▸ **Problem requirements**: Starting with the first line and ending with the one that holds "TiNb₆Ga & Amm2", retype the entries exactly.

[Collected data entries]
Simulation summary

Crystal & Space group & System & Theory & Remark & Result \\
\hline
C2N2O6Se2 & C2/c & - & rVV10 & - & V/N 14.1 Å^3/atom \\
TiNb₆Ga & Amm2 & - & HSE06 hybrid DFT & - & D(E) averaged from about 0.2 eV below to about 0.2 eV above EF 0.808 states/eV per atom \\
CuAl₂O₄ spinel & - & +1% strain along [111], no Poisson relaxation & MACE-MPA-0 (machine-learned potential) & - & E_strain 0.915 meV/atom; axial stress under uniaxial loading (tensile positive) 2.983 GPa \\
KBaAs & F-43m & - & r2SCAN meta-GGA & - & bulk modulus B 24 GPa \\
Zr₂Ni₂Cu & C2/c & - & EAM (force field) & - & GH 44.86 GPa; Hill-averaged Young's modulus 120.9 GPa; Poisson's ratio (Voigt–Reuss–Hill average) 0.348; longitudinal sound velocity vl (polycrystalline) 4.845 km/s; polycrystalline shear wave velocity 2.340 km/s; ΘD (elastic) 319.4 K \\
CuCl₂ & - & 2D sheet, in-plane uniaxial ε = +2.4%, ⊥ shortest lattice translation & DFT (PBEsol) & - & electron affinity χ 6.34 eV \\
Rb₂MnBr₄ & Fmmm & - & DFT (PBEsol) & - & V/N 33.1 Å^3/atom \\
MnSnSe₄ & P2/m & UUDD spin arrangement & r²SCAN+rVV10 & doubtful & energy relative to the ferromagnetically initialized state 29.76 meV per Mn atom \\
In₆PAs₅ & C222 & under biaxial strain of +2% in the (100) plane & DFT (PBEsol) & - & V/N 28.0 Å^3/atom \\
Ni6NAsBi2 & Fm-3m & - & MACE-MPA-0 (machine-learned potential) & without LO-TO splitting & highest-frequency Γ mode without LO–TO splitting 555 cm^-1 \\
Sn₂GeS₆ & R-3 & external pressure of 3 GPa & r²SCAN+rVV10 & - & relative volume change -7.304 % \\
Sr4SeTe3 & Cmmm & +2.4% uniaxial strain along [100] & DFT (PBEsol) & - & hole conductivity effective mass (directional harmonic mean) 0.352 m0; E_strain 2.923 meV/atom; axial stress under uniaxial loading (tensile positive) 1.153 GPa \\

Computed values

According to r²SCAN+rVV10, W2Re2S4Te3Se (Pm, #6) has a magnetization M of 0.0 Bohr magnetons per atom.
At the r2SCAN meta-GGA level, LaZnSbO (P4/nmm, #129) shows a V/N of 21 Å3/atom.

Calculated properties

r2SCAN+D3(BJ) run on TaSnS3Se [Pm, No. 6], gallium atom occupying a tin lattice site, 1 in every 4 substituted finished: near-Fermi-level density of states (DOS, window half-width ≈ 0.4 eV) = 0.289 states/eV per atom
GGA-PBE run on lautite (CuAsS) finished: near-Fermi-level density of states (DOS, window half-width ≈ 0.4 eV) = 0.103 states/eV per atom
rSCAN run on Hf2Ti2CN3 [R-3m, No. 166], neutral nitrogen vacancy (next to 3 Hf and 3 Ti), 32-atom supercell finished: near-Fermi-level density of states (DOS, window half-width ≈ 0.4 eV) = 0.291 states/eV per atom
SCAN run on TaNb2C3 [I4/mmm, No. 139], neutral carbon vacancy (next to 5 Nb and 1 Ta), 30-atom supercell finished: near-Fermi-level density of states (DOS, window half-width ≈ 0.4 eV) = 0.357 states/eV per atom
DFT-LDA run on CoNi3Si8 [Pmmm, No. 47], neutral antisite cobalt on the nickel sublattice (site 2 of 2), 24-atom supercell finished: near-Fermi-level density of states (DOS, window half-width ≈ 0.4 eV) = 0.182 states/eV per atom
DFT-LDA run on Nb3VN4 [P-6m2, No. 187] finished: near-Fermi-level density of states (DOS, window half-width ≈ 0.4 eV) = 0.296 states/eV per atom
GGA-PBEsol run on Ir4SiGe3 [R3, No. 146], gallium atom occupying a silicon lattice site, 1 in every 4 substituted (remark: doubtful) finished: near-Fermi-level density of states (DOS, window half-width ≈ 0.4 eV) = 0.261 states/eV per atom
GGA-PBE run on B2 RuAl finished: near-Fermi-level density of states (DOS, window half-width ≈ 0.4 eV) = 0.754 states/eV per atom, VRH shear modulus G = 106.2 GPa, Young's modulus E in the Hill approximation = 271.4 GPa, C11 = 314.9 GPa, C12 = 148.5 GPa, C44 = 125.0 GPa [lab value: shear modulus 106 GPa (polycrystal, experimental column of Table 8), Young's modulus 271 GPa (polycrystal, experimental column of Table 8)]
DFT-LDA run on Ru2NiAl3 [Cmmm, No. 65], gold atom occupying a ruthenium lattice site, 25% Au doping, +0.75% biaxial strain in the (001) plane finished: near-Fermi-level density of states (DOS, window half-width ≈ 0.4 eV) = 0.355 states/eV per atom
PW91 run on CoCuAl4 [P4/mmm, No. 123] finished: near-Fermi-level density of states (DOS, window half-width ≈ 0.4 eV) = 0.525 states/eV per atom
GGA-PBE run on LiMg2Ga [Fm-3m, No. 225], neutral nitrogen interstitial defect, 32-atom supercell finished: near-Fermi-level density of states (DOS, window half-width ≈ 0.4 eV) = 0.208 states/eV per atom
r2SCAN+D3(BJ) run on Ge3C2S2 [P3] (remark: doubtful: the cell's symmetry or starting geometry may have kept it from a lower structure) finished: near-Fermi-level density of states (DOS, window half-width ≈ 0.4 eV) = 0.157 states/eV per atom
GGA-PBE run on Mg3Cu2Ag3 [C222, No. 21] finished: near-Fermi-level density of states (DOS, window half-width ≈ 0.4 eV) = 0.280 states/eV per atom
GGA-PBEsol run on VOCl, nanosheet finished: near-Fermi-level density of states (DOS, window half-width ≈ 0.4 eV) = 0.746 states/eV per atom, spin polarization around the Fermi energy = 98.36 %, highest spin moment of any atom = 1.797 Bohr magnetons
rev-vdW-DF2 run on NiAl2 [I4/mmm, No. 139] finished: near-Fermi-level density of states (DOS, window half-width ≈ 0.4 eV) = 0.280 states/eV per atom
GGA-PBEsol run on Hf3ZnCo2Ga3 [P-6] finished: near-Fermi-level density of states (DOS, window half-width ≈ 0.4 eV) = 0.451 states/eV per atom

First-principles data

Formula & Symmetry & Functional & Result \\
\hline
Ca$_{2}$LaNi$_{2}$ & C2/c, no. 15 & DFT (r2SCAN) & NN Ni–Ni separation 2.40 Å; La–Ni nearest-neighbor distance 2.84 Å; Ca–Ni nearest-neighbor distance 2.87 Å \\
CsAgSeBr6 & P312 & r²SCAN+rVV10 & normalized first moment of the occupied Br 4p projected density of states about the VBM -2.03 eV \\
Cs$_{3}$K$_{3}$Te$_{2}$Se$_{4}$ & P-62m, no. 189 & r²SCAN+rVV10 & EFG V$_{zz}$ (Cs) -3.56 ×10²¹ V/m²; asymmetry parameter η of the Cs EFG tensor 0.54; magnitude of e²qQ/h at the Cs site 0.296 MHz; highest Cs NQR frequency 0.061 MHz; EFG V$_{zz}$ (K) -0.65 ×10²¹ V/m²; asymmetry parameter η of the K EFG tensor 0.05 \\
V$_{2}$Cr$_{2}$Al & C2/m, no. 12 & DFT (r2SCAN) & V–Cr nearest-neighbor distance 2.57 Å; NN Al–Al separation 2.60 Å \\
Fe4CoAl2 & R-3m & DFT (r2SCAN) & NN Fe–Fe separation 2.31 Å; Fe–Co nearest-neighbor distance 2.39 Å; Co–Al nearest-neighbor distance 2.51 Å \\
Zr$_{5}$Mn$_{4}$Ga & Pmmm, no. 47 & DFT (r2SCAN) & EFG V$_{zz}$ (Ga) -7.15 ×10²¹ V/m²; asymmetry parameter η of the Ga EFG tensor 0.63; magnitude of e²qQ/h at the Ga site 29.5 MHz; highest Ga NQR frequency 15.7 MHz \\
Pd$_{6}$AuGe & P4/mmm, no. 123 & DFT (r2SCAN) & D(E$_{F}$) 0.69 per eV per atom \\
Ca$_{2}$PdPt$_{3}$Zn$_{4}$ & P-4m2, no. 115 & DFT (r2SCAN) & spectral extent of optical hyperbolicity 0.00 eV; mean imaginary part of the interband dielectric function from 800 to 2500 nm 40 \\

crystal	symmetry	case	theory	remark	result
InGaZnO4	P2/m	nitrogen in an interstitial position (N_i), cation-ordered structure, lowest-energy configuration for each charge state	HSE06	the supercell may bias an open shell's anisotropy; not checked against measurements	ΔE_f (q = 0) at a hydrostatic volume change ΔV/V_0 = -1.5% 201 meV; ΔE_f (q = 0) at a hydrostatic volume change ΔV/V_0 = +1.5% -194 meV; E_form(ε_biax = -2%) − E_form(ε_biax = 0), (001) plane, q = 0 61 meV; E_form(ε_biax = +2%) − E_form(ε_biax = 0), (001) plane, q = 0 -36 meV; strain-induced shift in formation energy for charge state q = 0, uniaxial stress along [100], ε = -1% 27 meV; strain-induced shift in formation energy for charge state q = 0, uniaxial stress along [100], ε = +1% -26 meV
L12 Al3Sc	-	tungsten on the aluminum site (W_Al)	PBEsol	not checked against measurements	change in defect formation energy at -1.5% volumetric strain under hydrostatic deformation 18 meV; change in defect formation energy at +1.5% volumetric strain under hydrostatic deformation -16 meV; ΔE_f at -2% biaxial strain in the (001) plane, lowest-energy defect orientation -62 meV; ΔE_f at +2% biaxial strain in the (001) plane, lowest-energy defect orientation -86 meV; formation enthalpy change with uniaxial loading along [100] to -1% strain, for the preferred defect orientation -13 meV; formation enthalpy change with uniaxial loading along [100] to +1% strain, for the preferred defect orientation -43 meV
α-Al2O3	-	nickel in an interstitial position (Ni_i), ground-state configuration in each charge state	HSE06	the supercell may bias an open shell's anisotropy; not checked against measurements	ΔE_f (q = +1, E_F = E_VBM) at a hydrostatic volume change ΔV/V_0 = -1.5% 257 meV; ΔE_f (q = +1, E_F = E_VBM) at a hydrostatic volume change ΔV/V_0 = +1.5% -248 meV; ΔE_form (-2% biaxial strain, (001) plane, q = +1, E_F at VBM) 413 meV; ΔE_form (+2% biaxial strain, (001) plane, q = +1, E_F at VBM) -182 meV; change in defect formation energy at -1% strain under uniaxial stress along [100] for charge state +1, most favorable orientation, Fermi level at the VBM 57 meV; change in defect formation energy at +1% strain under uniaxial stress along [100] for charge state +1, most favorable orientation, Fermi level at the VBM -57 meV
monoclinic ZrO2	P21/c	silicon on the zirconium site neighboring fluorine in an interstitial position (Si_Zr–F_i), ground-state configuration in each charge state	HSE06	not checked against measurements	ΔE_f (q = -1, E_F = E_VBM) at a hydrostatic volume change ΔV/V_0 = -1.5% 297 meV; ΔE_f (q = -1, E_F = E_VBM) at a hydrostatic volume change ΔV/V_0 = +1.5% -266 meV; ΔE_form (-2% biaxial strain, (001) plane, q = -1, E_F at VBM) 251 meV; ΔE_form (+2% biaxial strain, (001) plane, q = -1, E_F at VBM) -382 meV; change in defect formation energy at -1% strain under uniaxial stress along [100], charge state -1, Fermi level at the VBM 114 meV; change in defect formation energy at +1% strain under uniaxial stress along [100], charge state -1, Fermi level at the VBM -119 meV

▸ **Solution for this problem**:
Simulation summary

Crystal & Space group & System & Theory & Remark & Result \\
\hline
C2N2O6Se2 & C2/c & - & rVV10 & - & V/N 14.1 Å^3/atom \\
TiNb₆Ga & Amm2 & - & HSE06 hybrid DFT & - & D(E) averaged from about 0.2 eV below to about 0.2 eV above EF 0.808 states/eV per atom \\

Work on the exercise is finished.